In the last few decades, as early learning and child care (ELCC) has become more widespread, questions have emerged about what high-quality care is and what factors impact quality.
Today, there is abundant research literature about the characteristics, correlates, assessments and measurement of quality. One conclusion of this work is that “quality matters”– that is, ELCC can have beneficial outcomes for children if it is of high quality (particularly for children who are vulnerable) but that poor-quality programs may have negative effects.
What is “quality”?
This question yields lively debates in the early childhood field, with multiple points of view about goals and basic conceptions. Ideas about quality are inextricably linked with values, and a society’s conception of the child, of childhood, the program purposes and the respective roles of the family and society.
Canada, as a nation, has not developed a conception of ELCC quality but there is general agreement that some ELCC program characteristics are fundamental to a basic or minimum definition of quality.
Basic elements of quality
Gillian Doherty, a Canadian ELCC researcher, identified some program elements considered to be basic for quality:
- good hygiene
- good nutrition
- appropriate opportunities for rest
- equality of opportunity regardless of gender or other differences
- opportunities for play and development of motor/social/ language/cognitive skills
- positive interactions with adults
- facilitation of emotional growth
- an environment and practices that supports positive interaction among children
Policy matters when achieving quality
While improving quality is envisioned to be an integral, ongoing part of solid policy frameworks, research studies have examined key structural program factors shown to predict –or set the stage for–quality in early childhood program.
Key predictors are:
- staff training in early childhood education
- wages/working conditions
- staff-to-child ratios and group size
- educational approach
- auspice (who owns the program)
Whether or not child care is regulated has an impact on quality, although it does not guarantee quality. At a minimum, regulation ensures public oversight and that basic requirements including basic safety, nutrition, ratios, number and qualifications of staff are in place.

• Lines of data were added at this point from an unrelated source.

Relaxed structures from a DFT study of an O vacancy near the interface of Al2O3 on GaN(0001)

They can include metastable forms and reference structures, such as a clean host or a free molecule. Learned potentials proposed many of the starting structures, and made any amorphous part.

A periodic cell (Al52Ga75H4N75O78, charge +1, net moment 1 μB), relaxed in r2SCAN:
284
Lattice="11.4785 0 0 -0.4415 11.47 0 -0.3313 -0.3754 23.6772" pbc="T T T"
N 2.546 3.986 0.046
N 7.889 5.492 0.045
N 0.806 10.072 0.047
N 8.766 2.451 0.126
N 10.975 4.773 0.139
N 6.976 8.55 0.147
N 6.553 0.17 0.229
N 0.349 1.677 0.195
N 4.761 6.262 0.168
N 1.7 7.052 0.247
N 3.92 9.368 0.177
N 10.061 7.822 0.293
N 9.167 10.883 0.278
Ga 5.179 1.476 0.685
Ga 2.162 2.193 0.714
Ga 7.381 3.735 0.688
Ga 4.322 4.468 0.749
Ga 10.495 2.998 0.792
Ga 1.251 5.232 0.799
Ga 9.596 5.997 0.82
Ga 6.573 6.745 0.775
Ga 3.496 7.573 0.817
Ga 0.355 8.341 0.845
Ga 5.684 9.824 0.827
Ga 2.555 10.615 0.755
Ga 10.975 11.326 0.804
Ga 8.314 0.723 0.858
Ga 8.697 9.076 0.887
N 5.193 1.439 2.662
N 2.119 2.198 2.673
N 10.511 2.966 2.733
N 7.403 3.724 2.675
N 4.314 4.484 2.705
N 1.242 5.256 2.737
N 6.54 6.782 2.73
N 2.549 10.618 2.709
N 10.96 11.367 2.741
N 8.295 0.686 2.78
N 9.622 6.009 2.761
N 3.446 7.561 2.75
N 0.362 8.322 2.772
N 8.731 9.085 2.806
N 5.656 9.851 2.76
Ga 3.439 0.932 3.346
Ga 5.646 3.212 3.336
Ga 6.515 0.179 3.372
Ga 0.36 1.689 3.366
Ga 8.732 2.478 3.378
Ga 2.558 3.971 3.366
Ga 10.954 4.745 3.391
Ga 7.847 5.494 3.367
Ga 4.771 6.269 3.356
Ga 1.684 7.037 3.395
Ga 10.065 7.798 3.397
Ga 6.963 8.564 3.408
Ga 3.879 9.352 3.375
Ga 0.802 10.105 3.404
Ga 9.184 10.877 3.403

One American study showed that the more stringent the requirements, the higher the quality. This makes sense—a jurisdiction in which a two-year ECE diploma is required for all staff is more likely to have staff with this credential than if the requirement is that only one staff per centre is an ECE. Overall, regulation is considered to be a starting point–but certainly not an end point–for quality.

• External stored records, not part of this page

Relaxed point defects in MgHg4Se5 (I-4m2)

Each is one defect in a periodic cell, named by the atoms that it adds and removes. Nearby atoms may have rearranged, and its site needn't be the most stable one. Unless it was free, the lattice is the bulk crystal's, which may come from another functional.

One interstitial Zn atom (Hg20Mg5Se25Zn, charge +2), relaxed in r2SCAN+rVV10:
51
Lattice="8.6445 4.3223 0 4.3223 -8.6445 0 2.1611 2.1611 -15.1893" pbc="T T T"
Mg 6.493 -2.161 -15.181
Mg 6.432 2.139 -15.17
Mg 10.825 2.106 -15.179
Mg 2.217 2.17 -15.176
Zn 8.643 4.303 -15.17
Se 6.536 -4.32 -13.83
Se 10.869 -4.315 -13.79
Se 6.442 -0.012 -13.821
Se 10.807 -0.012 -13.795
Se 10.74 4.302 -13.793
Hg 8.623 -0.048 -12.316
Hg 13.001 -0.007 -12.329
Hg 8.435 -4.273 -12.029
Hg 4.533 -0.074 -12.027
Hg 8.643 4.293 -11.923
Se 4.28 -2.256 -10.666
Se 12.989 -2.086 -10.674
Se 8.63 2.04 -10.661
Se 4.314 2.15 -10.673
Se 8.674 -2.105 -10.642
Hg 6.478 -6.48 -9.085
Hg 6.463 -2.188 -9.146
Hg 10.857 -2.148 -9.099
Hg 10.765 2.132 -9.086
Hg 6.476 2.158 -9.103
Se 6.468 -4.313 -7.573
Se 10.81 -4.323 -7.593
Se 2.161 -0.013 -7.602
Se 6.467 -0.025 -7.601
Se 10.828 -0.015 -7.548
Hg 8.651 -4.339 -6.08
Hg 4.322 0.011 -6.071
Hg 8.624 -0.011 -6.092
Hg 8.647 4.279 -6.071
Hg 4.334 -4.331 -5.989
Se 4.37 -6.535 -4.497
Se 8.639 -2.171 -4.508
Se 4.258 -2.134 -4.49
Se 8.729 2.128 -4.514
Se 4.222 2.163 -4.513
Hg 6.475 2.131 -3.246
Hg 6.444 -2.392 -3.12
Hg 10.829 -1.989 -3.106
Hg 6.455 -6.488 -2.863
Hg 2.162 -2.215 -2.859
Se 10.831 -4.405 -1.378
Se 2.166 -0.023 -1.379
Se 6.468 0.051 -1.369
Se 6.486 -4.308 -1.346
Se 10.815 -0.059 -1.337
Mg 8.639 -4.283 0
Relaxed structures from a DFT study of these cases:
- a Si dangling bond (backed by three Si, a model of the Pb1 centre) with added OH near the interface of Si4O5N2 on Si(001)
- a Si dangling bond (backed by three Si, a model of the Pb1 centre) near the interface of Si4O5N2 on Si(001)

They can include metastable forms and reference structures, such as a clean host or a free molecule. Learned potentials proposed many of the starting structures, and made any amorphous part.

A periodic cell (H6N22O55Si154), relaxed in r2SCAN:
237
Lattice="11.5491 0 0 0 11.5491 0 -0.5436 -0.5228 28.8671" pbc="T T T"
O 10.879 7.268 0.166
O 0.402 11.323 0.32
O 3.303 11.276 0.331
Si 10.308 11.398 0.496
Si 2.201 3.566 0.648
Si 9.302 3.84 0.566
O 5.174 6.031 0.601
Si 4.946 11.24 0.624
Si 4.611 7.545 0.684
Si 5.201 3.291 0.82
Si 9.446 7.433 1.008
Si 2.308 7.661 1.105
Si 1.851 11.322 1.137
Si 9.565 1.781 1.8
O 5.656 8.095 1.805
Si 5.477 5.234 2.046
Si 1.781 5.547 2.004
Si 9.557 9.569 1.964
Si 5.484 1.459 2.123
Si 1.844 1.822 2.217
Si 9.367 5.505 2.236
Si 5.567 9.674 2.291
Si 1.829 9.452 2.491
Si 7.585 1.722 3.255
Si 11.358 1.859 3.402
Si 7.388 5.604 3.431
Si 11.4 5.559 3.424
Si 7.636 9.663 3.408
Si 3.642 5.576 3.494
Si 11.321 9.463 3.549
Si 3.699 1.731 3.624
Si 3.737 9.578 3.775
Si 7.496 3.647 4.739
Si 7.502 7.613 4.714
Si 7.592 -0.051 4.828
Si 11.357 -0.087 4.796
Si 11.35 7.493 4.821
Si 3.697 3.697 4.907
Si 11.377 3.703 4.855
Si 3.709 7.514 4.885
Si 3.665 -0.081 5.067
Si 9.407 7.532 6.148
Si 5.673 -0.106 6.238
Si 9.479 -0.09 6.208
Si 1.745 3.686 6.232
Si 5.64 3.678 6.215
Si 9.416 3.702 6.165
Si 1.737 7.537 6.187
Si 5.648 7.557 6.196
Si 1.676 -0.109 6.251
Si 9.419 5.629 7.547
Si 1.711 9.48 7.534
Si 9.446 9.485 7.513
Si 1.728 1.786 7.611
Si 5.631 1.781 7.606
Si 9.455 1.805 7.584
Si 1.747 5.631 7.577
Si 5.653 5.627 7.559
Si 5.621 9.489 7.556
Si 3.68 1.76 8.924
Si 3.699 5.637 8.917
Si 11.357 5.635 8.927
Si 3.65 9.502 8.871
Si 7.541 9.496 8.914
Si 11.36 9.491 8.904
Si 7.539 1.773 8.956
Si 11.37 1.787 8.962
Si 7.536 5.632 8.957
Si -0.172 -0.155 10.313
Si 3.66 -0.162 10.284
Si 7.525 -0.152 10.323
Si -0.171 3.703 10.299
Si 3.686 3.684 10.264
Si 7.524 3.69 10.29
Si -0.172 7.592 10.272
Si 3.662 7.602 10.253
Si 7.534 7.588 10.283
Si 1.774 3.665 11.64
Si 5.597 3.692 11.635
Si 9.442 3.651 11.624
Si 9.466 7.612 11.63
Si 5.584 7.666 11.61
Si 1.765 -0.165 11.688
Si 5.565 -0.154 11.663
Si 9.458 -0.148 11.684
Si 1.75 7.566 11.654
Si 9.483 5.622 12.846
Si 5.537 5.704 12.85
Si 5.562 1.763 13.019
Si 1.757 5.595 12.964
Si 1.748 1.761 13.062
Si 9.445 1.766 13.059
Si 1.805 9.468 13.079
Si 5.616 9.53 13.111
Si 9.45 9.501 13.075
Si 7.516 5.782 14.044
Si -0.212 5.444 14.251
Si 3.694 5.68 14.311
Si -0.182 1.713 14.443
Si 7.48 1.729 14.383
Si 3.675 1.817 14.44
Si -0.15 9.425 14.399
Si 3.714 9.465 14.528
Si 7.556 9.631 14.515
Si 7.326 3.864 15.285
Si -0.124 7.37 15.527
Si 7.527 7.556 15.591
Si 3.611 3.813 15.748
Si -0.183 -0.233 15.811
Si 3.736 -0.097 15.82
Si -0.264 3.618 15.837
Si 3.732 7.48 15.875
Si 7.621 -0.01 16.059
Si 9.065 3.862 16.746
Si 5.622 4.449 16.802
Si 9.486 7.091 16.771
Si 5.777 6.803 16.947
Si 1.683 6.884 16.929
Si 1.748 0.177 17.028
H 1.73 1.676 17.042
Si 1.703 4.376 17.067
Si 5.581 -0.041 17.317
N 9.283 5.434 17.404
Si 9.68 -0.036 17.476
O 8.302 2.766 17.782
O 1.366 7.851 18.229
O 5.363 10.111 18.217
O 6.039 3.957 18.35
N 5.651 1.345 18.435
N 9.772 7.636 18.413
O 10.242 1.126 18.526
O 6.274 6.978 18.507
O 9.47 10.238 18.462
Si 6.901 2.603 18.61
O 1.985 3.71 18.551
Si 9.698 6.006 18.939
Si 1.843 -0.054 19.363
O 11.132 5.437 19.443
Si 9.382 8.937 19.42
N 3.559 -0.105 19.622
O 3.411 8.667 19.569
Si 4.426 9.937 19.559
Si 1.801 8.375 19.688
Si 4.54 1.319 19.798
Si 7.132 7.058 19.883
Si 10.864 1.329 20.031
N 1.043 1.488 19.953
Si 1.924 3.037 20.03
N 7.795 8.661 20.013
O 7.405 2.32 20.113
N 8.478 5.915 20.113
N 1.18 9.991 20.055
N 3.484 2.524 20.575
O 1.349 7.099 20.675
O 7.556 -0.304 20.801
Si 0.44 5.696 20.804
O 10.365 9.028 20.763
O 5.41 9.7 20.821
O 10.589 -0.003 20.895
O 10.146 2.508 20.893
H 6.143 6.826 20.936
O 1.324 4.293 20.97
Si 7.016 9.741 21.07
Si 7.049 1.181 21.236
Si -0.113 10.202 21.174
N 5.369 1.156 21.35
Si 9.007 5.638 21.718
N 10.74 5.856 22.009
H 2.9 0.525 22.093
Si 3.881 1.613 22.079
O 8.613 4.154 22.225
Si 9.252 2.673 22.262
O 8.002 1.644 22.457
O 8.112 6.699 22.551
O 7.33 9.276 22.605
O 0.529 10.406 22.66
Si 7.249 7.82 23.317
O 5.663 7.426 23.356
O 10.176 2.454 23.561
O 3.953 2.049 23.651
H 1.251 4.737 23.688
Si 10.951 6.168 23.691
O 10.8 7.763 24.001
Si 1.001 10.911 24.152
H 7.083 4.392 24.319
N 0.852 5.457 24.276
O 3.248 8.092 24.279
O 2.513 -0.063 24.365
O 9.655 5.548 24.46
O 0.057 0.573 24.64
Si 4.721 7.507 24.668
Si 3.585 1.038 24.916
Si 10.48 1.683 24.946
N 7.848 7.752 24.922
N 0.873 9.482 25.084
N 7.115 4.955 25.158
O 4.6 6.021 25.348
Si 8.391 6.087 25.325
Si 10.89 8.758 25.288
O 4.914 0.261 25.418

Post-secondary training in early childhood education
Staff training in early childhood education in college or university is one of the most important predictors of quality in child care, with strong research evidence showing the relationship between high quality and postsecondary training in early childhood education. ECE training is so important that UNICEF’s minimum benchmark says almost all the people (at least 80%) “working regularly with young children, including home-based caregivers” should have at least initial early childhood training before they begin to provide ELCC, while some research suggests four-year qualifications in ECE.
Wages and working conditions
It stands to reason that higher wages and good working conditions attract and retain better educated staff, promote higher morale, and result in lower turnover—all factors at the heart of high-quality child care. Indeed, at least one US study has shown that the wages of early childhood education staff is the best single predictor of quality. Across Canada, low wages–even at minimum wage level–are the norm for most of the child care workforce, while centres report that it is difficult to attract and retain qualified educators to work in programs.
Staff-child ratios and group size
Small group sizes and high staff-to-child ratios are factors closely linked to quality in child care; the age group determines what is considered an “adequate” ratio and group size, as more staff and smaller groups are needed for the youngest children. Most of the provincial/territorial regulations in Canada set staff-to-child ratios that are generally considered to be adequate, although some provinces/territories do not regulate group size, which also has a key impact. Because ratios and ECE training are related, having lots of staff with no early childhood training is not a substitute for having well-trained educators.
A high-quality ELCC program has a planned program that exposes children to language and ideas, providing many play‐based opportunities for peer interaction, exploration, experimentation and problem-solving.
A solid pedagogical approach considerschildren’s development holistically, includes a clear, descriptive educational philosophy and sets out how the variety of goals for children will be achieved. In a high-quality program, staff have the knowledge and reflective approach create the program to fit the specific situation within the overarching philosophy and goals, treating children as active, “co-constructors of knowledge”. An “off the shelf”, pre-packaged early childhood curriculum does not usually have this type of flexibility.
Who owns the child care program (auspice) is shown to be an important predictor of quality child care.
Research shows that public and non-profit child care is significantly more likely to be better quality than for-profit child care, even when public funding is the same. This doesn’t mean all not-for-profit child care programs are high-quality and all those set up as businesses are poor quality. But research shows clear links between auspice and predictors of quality such as wages, working conditions, training, staff turnover, staff morale, staff/child ratios and group size. This means auspice plays a key role in determining whether program quality will be higher or lower.